On Dec 23, 2013 8:22 AM, "spike" <spike66 at att.net> wrote:
>>. With the possibility of low cost instruments and data loggers, we are
mechanizing one aspect of science: we can collect observations.  But those
instruments cannot ponder what they are measuring.  We have the possibility
of a stunning replication of observational opportunities, but at the same
time we may be suffering from a decline in our collective capacity to
interpret what we are seeing.

>.Why does this bother you?  The solution is obvious: find a way to
mechanize the pondering too.  Some folk have already been doing this, albeit
only with laboratory demonstrators so far.

 

Adrian, this is why I referenced Darwin's stunning seventh chapter of Origin
of Species, and I do hope everyone takes a few minutes to read that chapter,
or part of that chapter, or even a few paragraphs.

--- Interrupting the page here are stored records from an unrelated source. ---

Rough figures, taken from calculations and perturbed at random.

Within the approximate HSE06 hybrid DFT approximation, the pairing energy (energy released on pairing) for neutral pair from neutral constituents for an Y–La defect pair (Y_Zr–La_Hf) in HfZrO₄ (#7, an ordered alloy) takes the value about 0.78 eV.
Method: approximate HSE06 hybrid DFT; property: pairing energy (energy released on pairing) for neutral pair from neutral constituents; structure: a Si–Be defect pair (Si_In–Be_In) in zinc-blende InP; value: 1.8 eV.
This section concerns a vacancy–B defect pair (v_N–B_Si) in β-Si₃N₄, whose pairing energy (energy released on pairing) for neutral pair from neutral constituents in approximate HSE06 hybrid DFT is 5.01 eV.
Note that the approximate HSE06 hybrid DFT pairing energy (energy released on pairing) for neutral pair from neutral constituents for a vacancy–B defect pair (v_Si–B_C) in 4H-SiC (#186) (remark: B_C–v_Si(0) can rearrange into a lower defect; B_C–v_Si can rearrange into a lower defect; v_Si can rearrange into a lower defect) is 2.08 eV.
Checked the approximate HSE06 hybrid DFT pairing energy (energy released on pairing) for neutral pair from neutral constituents for a Ge–C defect pair (Ge_Al–C_O) in corundum (Al₂O₃) and got about 4.36 eV.
At the approximate HSE06 hybrid DFT level, the pairing energy (energy released on pairing) for neutral pair from neutral constituents for a Ga–Ga defect pair (Ga_Al–Ga_Al) in corundum (Al₂O₃) is about -0.53 eV.
For a system consisting of a Zn–Li defect pair (Zn_Ga–Li_Ga) in β-Ga₂O₃ (#12), the approximate HSE06 hybrid DFT pairing energy (energy released on pairing) for neutral pair from neutral constituents is about 1.21 eV.
The short answer is that the approximate HSE06 hybrid DFT pairing energy (energy released on pairing) for neutral pair from neutral constituents for a Si–Si defect pair (Si_In–Si_In) in CuAu-type InGaAs₂ (an ordered alloy) is -0.42 eV.
What does approximate HSE06 hybrid DFT give for the pairing energy (energy released on pairing) for neutral pair from neutral constituents of a Si–Ge defect pair (Si_Al–Ge_Al) in α-Al₂O₃? about 3.39 eV.
Approximate HSE06 hybrid DFT puts the pairing energy (energy released on pairing) for neutral pair from neutral constituents for a Ta–La defect pair (Ta_Hf–La_Hf) in HfO₂ (#29) at 4.17 eV.
Approximate HSE06 hybrid DFT predicts the pairing energy (energy released on pairing) for neutral pair from neutral constituents for a H–Ti defect pair (Hᵢ–Ti_Ga) in β-Ga₂O₃ to be -0.27 eV.
Approximate HSE06 hybrid DFT | a H–N defect pair (Hᵢ–N_Se) in zinc-blende ZnSe | pairing energy (energy released on pairing) for neutral pair from neutral constituents | 4.52 eV
The value we adopt for the approximate HSE06 hybrid DFT pairing energy (energy released on pairing) for neutral pair from neutral constituents of O on N's site next to interstitial H in wurtzite AlN (P63mc) is 4.17 eV.
What does approximate HSE06 hybrid DFT give for the pairing energy (energy released on pairing) for neutral pair from neutral constituents of a F–Al defect pair (F_O–Al_Ti) in tetragonal SrTiO₃ (#140) (remark: sensitive to the host's soft mode; the perfect host can distort, which the reference lacks)? 2.7 eV.
The table lists the approximate HSE06 hybrid DFT pairing energy (energy released on pairing) for neutral pair from neutral constituents for a vacancy–Be defect pair (v_N–Be_B) in cubic BN (remark: v_N can rearrange into a lower defect) as 5.97 eV.
Checked the approximate HSE06 hybrid DFT pairing energy (energy released on pairing) for neutral pair from neutral constituents for a vacancy–Sn defect pair (v_Si–Sn_Si) in low quartz (SiO₂) (remark: Sn_Si–v_Si(0) may not be converged; Sn_Si–v_Si can rearrange into a lower defect) and got 1.0 eV.
Note on a Si–N defect pair (Si_Hf–N_O) in monoclinic HfO₂: pairing energy (energy released on pairing) for neutral pair from neutral constituents with approximate HSE06 hybrid DFT is about 1.5 eV.
Estimates for ideal, clean interfaces

At the ML-predicted r2SCAN+rVV10 level, Fd-3m NdPt2(110) on P4/nmm CaHCl(001) (remark: this method failed a lab check: work of separation) shows a work of separation per unit area of 0.5 J m⁻².

At the ML-predicted r2SCAN+rVV10 level, cubic YPt₃ (100) on top of cubic barium zirconate (110) (remark: this method failed a lab check: work of separation) shows a work of separation per unit area of 1.45 J m⁻².

According to ML-predicted r2SCAN+rVV10, the C-terminated Ti₃AlC (001) (antiperovskite structure)–beryllium (0001) interface (remark: this method has passed no lab check, and failed one on pairs that react) has an interface separation energy of 2.99 J m⁻².

According to ML-predicted r2SCAN+rVV10, hexagonal Ta₂AlC (0001) on top of γ′-Cu₃Al (001) has a work of separation per unit area of 4.42 J m⁻².

At the ML-predicted r2SCAN+rVV10 level, C15 PrMg₂ (111) on top of CsCl-type YbIn (111) shows a work of separation per unit area of 1.99 J m⁻².

At the ML-predicted r2SCAN+rVV10 level, cubic LaZn (100) on top of CaFe2O4-type strontium indate (001) (remark: this method failed a lab check: work of separation) shows a work of separation per unit area of 2.24 J m⁻².

At the ML-predicted r2SCAN+rVV10 level, the strontium oxide (110) (rock salt structure)–lithium (110) interface (remark: this method failed a lab check: a work of adhesion's change between two substrates) shows an interface separation energy of 1.45 J m⁻².

At the ML-predicted r2SCAN+rVV10 level, tetragonal AlInAs₂ (100) [zincblende (110)] on top of rhombohedral barium hexafluorotitanate (011̄2) shows a work of separation per unit area of 0.62 J m⁻².

According to ML-predicted r2SCAN+rVV10, bcc niobium (100) on top of tetragonal pentaniobium trisilicide (100) has a work of separation per unit area of 4.36 J m⁻².

At the ML-predicted r2SCAN+rVV10 level, orthorhombic hafnium pentatelluride (010) on top of tetragonal CoPt (001) shows a work of separation per unit area of 1.61 J m⁻².

At the ML-predicted r2SCAN+rVV10 level, cubic MgPd (100) on top of orthorhombic Nb₃B₄ (001) shows a work of separation per unit area of 4.68 J m⁻².

At the ML-predicted r2SCAN+rVV10 level, cubic niobium nitride (100) on top of orthorhombic distrontium silicide (001) (remark: this method failed a lab check: work of separation) shows a work of separation per unit area of 0.99 J m⁻².

At the ML-predicted r2SCAN+rVV10 level, I4/m Nb4N5(001) on I-42m V3S(110) shows a work of separation per unit area of 2.41 J m⁻².

At the ML-predicted r2SCAN+rVV10 level, rhombohedral diyttrium carbide (0001) on top of rhombohedral scandium chloride (0001) (remark: this method failed a lab check: work of separation) shows a work of separation per unit area of 1.25 J m⁻².

At the ML-predicted r2SCAN+rVV10 level, hexagonal zinc (101̄0) on top of orthorhombic barium bromide (101) (remark: this method failed a lab check: work of separation) shows a work of separation per unit area of 0.28 J m⁻².

At the ML-predicted r2SCAN+rVV10 level, hexagonal yttrium diboride (101̄1) on top of A15 Nb₃Au (100) shows a work of separation per unit area of 3.36 J m⁻².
Surrogate-model predictions

estimated r2SCAN+rVV10 run on hexagonal BaAg5(10-10)/hexagonal zirconium diboride (10-11) finished: work of separation = 1.92 J/m²
estimated r2SCAN+rVV10 run on Pt3Sn(111) on Sr2TiO4(001) (K2NiF4 structure) (remark: this method failed a lab check: a work of adhesion's change between two substrates) finished: work of separation = 1.04 J/m²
Surrogate-model predictions

P63/mmc Zr(0001) on Pa-3 PtP2(110) was studied in ML-predicted r2SCAN+rVV10 (remark: this method failed a lab check: work of separation), where its work of separation equals 4.1 J/m².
Wherever a method is named below, the value is a machine-learned estimate of what it would give, not a calculation or measurement. Some random noise has been added.

The binding energy (neutral pair relative to its separate neutral parts, positive if bound) obtained with ML-estimated HSE06 for the B adatom taken up by the Se vacancy in monolayer WSe2 is 3.4 eV.
For rutile GeO2 containing the Cu interstitial and Si at a site normally held by Ge as nearest neighbours, the binding energy (drop in energy from two distant neutral defects to one neutral pair) at the ML-estimated HSE06 level of theory is about 0.22 eV.
We report the ML-estimated HSE06 pair dissociation energy (energy needed to split the neutral pair into isolated neutral defects) for an interstitial Ti atom with Te substituting for C as its nearest neighbour in 4H-SiC as -0.2 eV.
Evaluating the binding energy (separated minus paired, all defects neutral) for the nearest-neighbour configuration of Hf at a site normally held by Zr and Li at an interstitial site in zircon, ZrSiO4 with ML-estimated HSE06 gives 1.1 eV.
The table lists the ML-estimated HSE06 pair binding strength (energy by which the neutral pair lies below its separate neutral constituents) for a single W adatom with an added Zr atom on top of the layer as its nearest neighbour in monolayer MoTe2 as about 2.61 eV.
The ML-estimated HSE06 data give the binding energy (separated minus paired, all defects neutral) for substitutional Cd on the Si site as a nearest neighbour of a vacancy left by a missing C atom in 3C-SiC as about 4.4 eV.
If you need the binding energy (energy released when two neutral defects form a neutral pair) for a vacancy left by a missing N atom in the first coordination shell of Sb occupying one Al site in AlN, ML-estimated HSE06 gives 2.8 eV.
Estimated binding energy for a complex of one Mo atom in an interstitial position and substitutional Br on the S site at nearest-neighbour separation in bulk 2H-MoS2 (remark: all defects neutral) (ML-estimated HSE06): 0.1 eV.
Note that the ML-estimated HSE06 pairwise binding energy for a pair of adjacent defects in GeO2 (P42/mnm) comprising an interstitial Au atom and one S atom in place of a host O atom (remark: all defects neutral) is about 0.34 eV.
As for a complex of substitutional N on the O site and a single Fe interstitial at nearest-neighbour separation in monoclinic ZrO2 (remark: all defects neutral), the binding energy with ML-estimated HSE06 comes out at about 3.7 eV.
Evaluating the binding energy (separated minus paired, all defects neutral) for the first-neighbour pair formed by the Li-on-Cd substitution and Bi at a site normally held by Te in CdTe (F-43m) with ML-estimated HSE06 gives about 0.07 eV.
Modelling a defect pair in Si3N4 (P63/m) with O at an interstitial site next to Na at an interstitial site with ML-estimated HSE06, one finds that the neutral-pair binding energy is about 3.3 eV.
For reference, the ML-estimated HSE06 pairwise binding energy for the Fe_i defect with Te substituting for O as its nearest neighbour in β-Ga2O3 (remark: all defects neutral) is about -0.6 eV.

Rough figures, taken from calculations and perturbed at random.

Within the approximate DFT (r2SCAN) approximation, the diffusion activation energy for diffusion of the Re_Cu-V_Cu complex in fcc copper (remark: The lowest form has the vacancy as far from the guest as the definition allows, so they may repel, and be kept together only by the definition) takes the value 2.4 eV.
Within approximate DFT (r2SCAN), the diffusion activation energy for Al migration by the vacancy mechanism in Ta (Im-3m, bcc, on Ta's site, paired with a vacancy of Ta) comes to 3.2 eV.
For the diffusion activation energy for vacancy-mediated vanadium diffusion on the Cu sublattice in fcc copper, the approximate DFT (r2SCAN) value is about 1.8 eV.
According to approximate DFT (r2SCAN), the diffusion activation energy for diffusion of the Al_Nb-V_Nb complex in bcc columbium equals about 3.03 eV.
The approximate DFT (r2SCAN) value of the diffusion activation energy for diffusion of the Cu_Pt-V_Pt complex in fcc platinum is 2.32 eV.
Entry for diffusion of the Ag_Pt-V_Pt complex in fcc platinum: approximate DFT (r2SCAN) diffusion activation energy = about 1.62 eV.
If you need the diffusion activation energy for Cu migration by the vacancy mechanism in Ti (P63/mmc, hcp, on Ti's site, paired with a vacancy of Ti), approximate DFT (r2SCAN) gives about 2.93 eV.
The approximate DFT (r2SCAN) prediction for the diffusion activation energy of diffusion of the In_Ir-V_Ir complex in fcc iridium is 4.0 eV.
The value we adopt for the approximate DFT (r2SCAN) diffusion activation energy of Re migration by the vacancy mechanism in W (Im-3m, bcc, on W's site, paired with a vacancy of W) (remark: The final single points moved r2SCAN's barrier by +0.27 eV, so it depends on the k-points, or on which electronic state a run finds) is 4.82 eV.
Note on diffusion of the Ga_Rh-V_Rh complex in fcc elemental rhodium: diffusion activation energy with approximate DFT (r2SCAN) is 3.72 eV.
The approximate DFT (r2SCAN) prediction for the diffusion activation energy of diffusion of the Ag_Rh-V_Rh complex in fcc elemental rhodium is 3.2 eV.
In this work, the diffusion activation energy for diffusion of the Zn_Au-V_Au complex in fcc gold at the approximate DFT (r2SCAN) level is 0.70 eV.
The value we adopt for the approximate DFT (r2SCAN) diffusion activation energy of diffusion of the Zr_Au-V_Au complex in fcc gold is 1.2 eV.
Based on approximate DFT (r2SCAN), the diffusion activation energy for diffusion of the Nb_Ag-V_Ag complex in fcc metallic silver is estimated at about 1.55 eV.
Estimated by a model fitted to DFT

P63/mmc Ti(0001) on P4/nmm ZrSiSe(001) was studied in ML-predicted r2SCAN+rVV10, where its work of separation equals 2.61 J/m².

R-3m Sb(01-15) on I41/amd Sn(101) was studied in ML-predicted r2SCAN+rVV10, where its work of separation equals 0.79 J/m².

P4/nmm BaHI(001) on F-43m BeS(110) was studied in ML-predicted r2SCAN+rVV10, where its work of separation equals 0.18 J/m².

Within ML-predicted r2SCAN+rVV10, P-6m2 NbN(10-10) on P-43m Cu3TaTe4(110) (remark: this method failed a lab check: work of separation) is found to have a work of separation of 0.6 J/m².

Surrogate-model predictions

monoclinic HfO2 [P21/c], zirconium replacing a hafnium atom paired with a hydrogen interstitial by ML-predicted HSE06 → binding energy with the Fermi level at mid-gap 0.01 eV
wurtzite AlN, Fe atom at an interstitial site carrying total charge +1 by estimated HSE06 → migration enthalpy 1.25 eV
Si [Fd-3m], Ag hopping via vacancies, diamond-cubic, on Si's site, paired with a vacancy of Si, charge -1 by ML-predicted HSE06 → kinetic barrier to long-range diffusion 1.81 eV
hexagonal BN, Al_B-Ca_B pair by surrogate HSE06 → binding energy for all-neutral constituents 0.72 eV
bixbyite In2O3, one C atom in place of a host O atom with S on the O sublattice as its nearest neighbour by ML-predicted HSE06 (remark: shallow levels aren't counted) → E(+6/+4) − E_VBM 1.19 eV
monoclinic ZrO2, single N interstitial with the F-on-O substitution as its nearest neighbour by ML-estimated HSE06 → defect-pair binding energy for F_O(+1) + N_i(+3) → F_O–N_i(+4) -0.25 eV
4H-SiC, B_Si substitutional defect and a single Mn interstitial on neighbouring sites by ML-HSE06 (remark: shallow levels aren't counted) → transition level above valence band (0/-1) 2.95 eV
β-Ga2O3, La on Ga's site next to Zn on Ga's site by surrogate HSE06 → complex binding energy, La_Ga(0) + Zn_Ga(0) → La_Ga–Zn_Ga(0) 0.33 eV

Machine-learning estimates, not calculations

At the ML-hybrid DFT (HSE06) level, a lithium–carbon defect pair (Liᵢ–Cᵢ) in diamond cubic silicon (space group Fd3̄m, no. 227) shows a binding energy (positive if they attract) (between neutral defects) of 1.34 eV. According to ML-predicted DFT (r2SCAN), Mg migration by the interstitial mechanism in SiC (space group F-43m) (3C, charge 0) has a migration barrier of 1.98 eV. At the ML-hybrid DFT (HSE06) level, a strontium–boron defect pair (Sr_Hf–B_Hf) in polar orthorhombic hafnia (space group Pca2₁, no. 29) shows a binding energy (positive if they attract) (B_Hf(0) + Sr_Hf(0) → B_Hf–Sr_Hf(0)) of 1.86 eV.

Estimated by a model fitted to DFT

formula, method, remark, result
orthorhombic tantalum monoboride (001)/tetragonal barium hydride chloride (101) interface, ML-estimated r2SCAN+rVV10, this method failed a lab check: work of separation, work of interfacial separation 1.3 J/m²
cubic lanthanum monoselenide (100)/hexagonal molybdenum ditelluride (0001) interface, ML-estimated r2SCAN+rVV10, this method failed a lab check: work of separation, work of interfacial separation 0.8 J/m²
Pm-3m NiAl(110) on Imm2 Cu2SnTe3(010), ML-estimated r2SCAN+rVV10, -, work of interfacial separation 1.3 J/m²
indium(101) on top of rhenium trioxide (110), ML-estimated r2SCAN+rVV10, "this method has passed no lab check, and failed one on pairs that react", work of separation (WoS) 0.8 J/m²
cubic copper niobium selenide (100)/tetragonal Ba2OTe(001) interface, ML-estimated r2SCAN+rVV10, -, work of interfacial separation 0.7 J/m²
monoclinic Ni3Sn4(001)/orthorhombic silicon diselenide (010) interface, ML-estimated r2SCAN+rVV10, this method failed a lab check: work of separation, work of interfacial separation 0.5 J/m²
P63/mmc ZrNi3(10-10) on I4/mmm NbGa3(001), ML-estimated r2SCAN+rVV10, -, work of interfacial separation 3.9 J/m²
hexagonal tungsten disulfide (0001)/orthorhombic calcium titanate (100) interface, ML-estimated r2SCAN+rVV10, -, work of interfacial separation 0.3 J/m²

Machine-learning estimates, not calculations

Calculations on CaZn2P2 (0001) [P-3m1]/PtS2 (0001) [P-3m1] with estimated r2SCAN+rVV10 yield an ideal work of separation of 0.45 J m⁻². With estimated r2SCAN+rVV10, we obtain for Pmmn Cu3Sn(100) on P-3m1 HfSe2(0001) (remark: this method failed a lab check: work of separation) an ideal work of separation of 0.47 J m⁻². With estimated r2SCAN+rVV10, we obtain for Ca (100) [Fm-3m]/Ca2Si (011) [Pnma] (remark: this method failed a lab check: work of separation) an ideal work of separation of 0.96 J m⁻². With estimated r2SCAN+rVV10, we obtain for WSi2 (101) with a La (111) overlayer (remark: this method has passed no lab check, and failed one on pairs that react) an ideal work of separation of 3.15 J m⁻². Calculations on NiSb2 (010) [Pnnm]/ScB12 (110) [Fm-3m] with estimated r2SCAN+rVV10 yield an ideal work of separation of 2.11 J m⁻². Calculations on CaZrO3 (010) [Pnma]/ThOS (001) [P4/nmm] with estimated r2SCAN+rVV10 yield an ideal work of separation of 1 J m⁻². Calculations on SrSn2As2 (0001) [R-3m]/Pd2B (110) [Pnnm] with estimated r2SCAN+rVV10 yield an ideal work of separation of 1.38 J m⁻². Calculations on HfRu (100) [Pm-3m]/MgSb2O6 (100) [P4_2/mnm] with estimated r2SCAN+rVV10 (remark: this method failed a lab check: work of separation) yield an ideal work of separation of 4.69 J m⁻². With estimated r2SCAN+rVV10, we obtain for PrPt2 (110) [Fd-3m]/CuAu3 (110) [Pm-3m] an ideal work of separation of 3.22 J m⁻². With estimated r2SCAN+rVV10, we obtain for P63/mmc Hf(0001) on I4/mcm Ta2Si(112) an ideal work of separation of 4.28 J m⁻². With estimated r2SCAN+rVV10, we obtain for CuAu (110) [P4/mmm]/HfGe2 (010) [Cmcm] an ideal work of separation of 2.76 J m⁻². Calculations on Fm-3m InTe(110) on Fm-3m Pd(100) with estimated r2SCAN+rVV10 yield an ideal work of separation of 2.35 J m⁻². With estimated r2SCAN+rVV10, we obtain for corundum-type In2O3 (0001) with an AgMg (110) overlayer (remark: this method failed a lab check: a work of adhesion's change between two substrates) an ideal work of separation of 2.42 J m⁻².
Calculated results with some random noise added

When Sc on the Hf sublattice with a single Sn atom replacing Hf as its nearest neighbour in monoclinic HfO2 is calculated with approximate HSE06, the complex binding energy with E_F at the conduction band's bottom is -0.61 eV.
When the Mg_Si-Si_C pair in 4H-SiC is calculated with approximate HSE06 (remark: Mg_Si–Si_C(+4) may not be converged), the binding energy of the complex formed via Mg_Si(+1) + Si_C(+1) + 2 h⁺ → Mg_Si–Si_C(+4) is 4.75 eV.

Surrogate-model predictions

α-quartz SiO2 in P3221, Y on Si's site next to interstitial Cr by ML-HSE06 (remark: shallow levels aren't counted) → distance of the +2/+1 level below the conduction band 7.64 eV
hexagonal GaN, Si on the Ga site next to a Be interstitial by ML-estimated HSE06 (remark: shallow levels aren't counted) → energy of the +3/+1 transition below the conduction band bottom 0.39 eV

Surrogate-model predictions

When vacancy-mediated In diffusion in SiC in F-43m (3C, on C's site, paired with a vacancy of C, charge -2) is calculated with surrogate HSE06, the hopping barrier for long-range diffusion is 5.48 eV.
When a complex of B in place of one Al atom and interstitial Al in wurtzite AlN in P63mc is calculated with ML-HSE06, the binding energy (positive if they attract) (B_Al(0) + Al_i(+2) → B_Al–Al_i(+2)) is 2.25 eV.
We ran ML-estimated HSE06 on the C_i-Ni_i complex in alpha-GaN (remark: shallow levels aren't counted) and found that its transition level below conduction band (+3/+2) is 3.14 eV.
We ran estimated HSE06 on La on Hf's site next to Lu on Hf's site in HfZrO4 in Pc (an ordered alloy) (remark: shallow levels aren't counted) and found that its transition level above valence band (+1/0) is 0.71 eV.
We ran surrogate HSE06 on the La-on-Hf substitution directly beside F on the O sublattice in monoclinic HfO2 in P21/c (remark: shallow levels aren't counted) and found that its transition level above valence band (0/-2) is 5.6 eV.
When a nearest-neighbor pair of Sb at a C site and Pd on the C site in diamond is calculated with ML-estimated HSE06, the reaction energy gain for Pd_C(+1) + Sb_C(+1) → Pd_C–Sb_C(+2) is -0.65 eV.
When the nearest-neighbour configuration of an interstitial Li atom and the Ca-on-W substitution in bulk 2H-WSe2 is calculated with ML-predicted HSE06 (remark: shallow levels aren't counted), the energy of the 0/-1 transition above the valence band top is 0.28 eV.
We ran estimated HSE06 on the K_i defect in the first coordination shell of Sb substituting for Zr in monoclinic ZrO2 and found that its binding energy for Sb_Zr(-1) + K_i(+1) → Sb_Zr–K_i(0) is 0.44 eV.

http://www.talkorigins.org/faqs/origin/chapter7.html 

Much of the reason evolution theory is still so misunderstood is that most
people read what others wrote about Origin of Species rather than reading
Origin of Species.  Darwin wrote the very best explanation of evolution I
have read to date, and I have read plenty of them.  He was a master at
turning observation into insight.  The language is within reach of typical
high school graduates, and the guy just comes off as a super-smart friendly,
kindhearted, nineteenth century Anders Sandberg except with a huge beard.
You feel like he would be your friend if you met him even once.

Regarding your notion of mechanizing this process of observation to insight,
or inductive reasoning, I would argue we are nowhere close to this, not even
close, not on the horizon.  There have been a few dozen humans in all of
history who are stellar at this, Newton, Darwin, Gould, Asimov, Sagan are
five examples who come to mind.  These are stellar paragons of virtue in
explaining scientific observation down to the layman.  It feels to me like
we need some kind of mechanism for handing scientific observations back up
to them.

I don't think we are anywhere near software capable of this.